Your Thursday Moment of Words Fail Me

So to paraphrase Cary Grant in Bringing Up Baby -- I just went *FOLKIE* all of a sudden!

Seriously, after listening to my chum Peter Spencer's splendid new album (as discussed yesterday) I remembered an obscure folk thingie by a 60s guy named Jackson C. Frank that I originally wrote about in back in 2009. And I decided to revisit it.

And what I stumbled across in the process is an amazing cover version by a young woman from the UK -- previously unknown to me -- named Janileigh Cohen. Who I think may have a future in the music field.



I'm still not sure whether this is a great song or merely a maudlin one in an interestingly period way, but I think we can all agree that the above is a pretty spine-tingling performance.

8 comments:

Anonymous said...

Check out a few of her other videos also, she's very good with a sweet engaging voice but zero charisma.

Captain Al

pete said...

I knew the song, and had filed it away in my memory as one of those mid-'60s exercises in teenage world-weariness from a songwriter who had grown up with "The Fireside Book of Folk Songs" on the piano, as I did. The girl I dismissed as another pretty girl/pretty voice act, listened to it once, then went about my business. At the end of the afternoon I realized that I had been humming the tune, using her phrasing, all day. But it wasn't a standard-issue earworm. It was more about her interpretation, subtle, intelligent, and emotionally dead-on. I can't remember the last time I had been so thoroughly convinced by a performer after the fact.

steve simels said...

Ditto.

On some level, she's got it.

Anonymous said...

The kid needs to lighten up. Nice voice. But only a small cut above your typical adolescent, somber sob sisters. Still, this may be the best version of that song I've ever heard. That microphone makes magic in her bedroom. And the light bulb perpetually swaying in the background is hypnotic and supernatural. I like that.

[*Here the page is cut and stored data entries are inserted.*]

First-principles data

pristine NiAl (110) facet, Cl atom (in C2H6ClSi; bonded to Si, and to Al of the surface) of reacted SiMe2Cl2 (split into C2H6ClSi (on Al and Ni) and Cl (on Al and Ni)), adsorbed at an areal density of 1.08/nm²
functional: r2SCAN on r2SCAN+rVV10 geometries
remark: other products may be lower
Q_Bader of Cl (ground state): -0.81 e
Q_Bader of Cl (final state, incl. core-hole charge): -0.12 e
adsorbate's uptake of Bader electrons in response to core ionisation (overstates the charge transfer): 0.57

OH-terminated α-cristobalite SiO₂(101) bearing 4.9 single Si–OH groups per square nanometer, Cl atom (in Cl2MoO; bonded to Mo) of the adsorbed product of the step O-MoOCl3* + H → O-MoOCl2* + HCl (earlier: MoOCl4 binds at O-H and loses Cl as HCl), adsorbed at an areal density of 0.61/nm²
functional: r2SCAN on r2SCAN+rVV10 geometries
remark: the product may have lower forms
Q_Bader of Cl (ground state): -0.50 e
Q_Bader of Cl (final state, incl. core-hole charge): 0.12 e
adsorbate's uptake of Bader electrons in response to core ionisation (overstates the charge transfer): 0.19

pristine RuAl (110) facet, Cl atom (in Cl3W; bonded to W, and to Ru of the surface) of reacted WCl5 (split into Cl3W (on Al and Ru) and 2 × Cl (on Al and Ru)), adsorbed at an areal density of 1.00/nm²
functional: r2SCAN on r2SCAN+rVV10 geometries
remark: other products may be lower
Q_Bader of Cl (ground state): -0.50 e
Q_Bader of Cl (final state, incl. core-hole charge): -0.02 e
adsorbate's uptake of Bader electrons in response to core ionisation (overstates the charge transfer): 0.74

hydroxylated monoclinic HfO2(-111), with 2.3 terminal OH and 2.3 bridging OH per nm², Cl atom (in Cl5Si2; bonded to Si; Cl-Si 2.04 Å; one of 2 alike) of reacted Si2Cl6 (split into Cl5Si2 (on Hf and O) and Cl (on Hf)), coverage 0.76 per nm²
functional: r2SCAN on r2SCAN+rVV10 geometries
remark: other products may be lower
Q_Bader of Cl (ground state): -0.73 e
Q_Bader of Cl (final state, incl. core-hole charge): 0.01 e
adsorbate's uptake of Bader electrons in response to core ionisation (overstates the charge transfer): 0.16
max–min spread in initial-state Cl 2p3/2 chemical shifts among like atoms: 0.24 eV

sapphire (Al₂O₃), substitutional Cl impurity at the O site adjacent to a substitutional N impurity at the O site, charge +2, atom: Cl with 1 N at 1.80 Å and 3 Al at 2.14 to 2.30 Å, part of the defect
functional: DFT (r2SCAN)
QTAIM atomic charge of Cl in the ground state: -0.43 e

Ir(111), with a quarter layer of O in fcc hollows (2×2), Cl atom (bonded to 2 Ir of the surface) of reacted SiMeCl3 (split into CH3Cl2Si (on Ir and O) and Cl (on Ir)), coverage 0.98 per nm²
functional: r2SCAN on r2SCAN+rVV10 geometries
remark: other products may be lower
Q_Bader of Cl (ground state): -0.35 e
Q_Bader of Cl (final state, incl. core-hole charge): 0.03 e
adsorbate's uptake of Bader electrons in response to core ionisation (overstates the charge transfer): 0.64

bare Mo(110), Cl atom (in Cl3Ta; bonded to Ta, and to 2 Mo of the surface) of reacted TaCl5 (split into Cl3Ta (on Mo) and 2 × Cl (on Mo)), coverage 0.89 per nm²
functional: r2SCAN on r2SCAN+rVV10 geometries
remark: other products may be lower
Q_Bader of Cl (ground state): -0.64 e
Q_Bader of Cl (final state, incl. core-hole charge): -0.11 e
adsorbate's uptake of Bader electrons in response to core ionisation (overstates the charge transfer): 0.67

H_fcc/Ru(0001) at θ_H = 1, Cl atom (bonded to Al; one of 3 alike) of intact adsorbed AlCl3, adsorbed at an areal density of 0.99/nm²
functional: r2SCAN on r2SCAN+rVV10 geometries
Q_Bader of Cl (ground state): -0.78 e
Q_Bader of Cl (final state, incl. core-hole charge): -0.02 e
adsorbate's uptake of Bader electrons in response to core ionisation (overstates the charge transfer): 0.33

Got a Jackson Frank story but it's best not told. R.I.P. and all that, you know.

Sure is weird how so many people have come late to his table. I had an older girlfriend who was a coffee house folkie, beatnik holdover. A flaky mentor, if you will. I emulated her long straight hair and other fashion sense when I was younger. She was pretty cool. I called her Diane the Dilettante, which kinda annoyed her ... much to my delight. Her parents were rich fucks and she was always going to Europe. She had that Jackson C. Frank album and a bunch of other rare records from Europe.

VR

P.S. your buddy totally ripped off Girl From the North Country.

Anonymous said...

Talk about hypnotic and supernatural!

Anonymous said...

And once again the Resident Narcissist makes it all about her.

danny1959 said...

Oh look, it's another dreary Vicky story to scroll past.

Jim G said...

Heard this first through Simon and Garfunkel on the boxed set. Always liked it. This is a very nice cover. She's got a good voice and knows how to use it, as they say.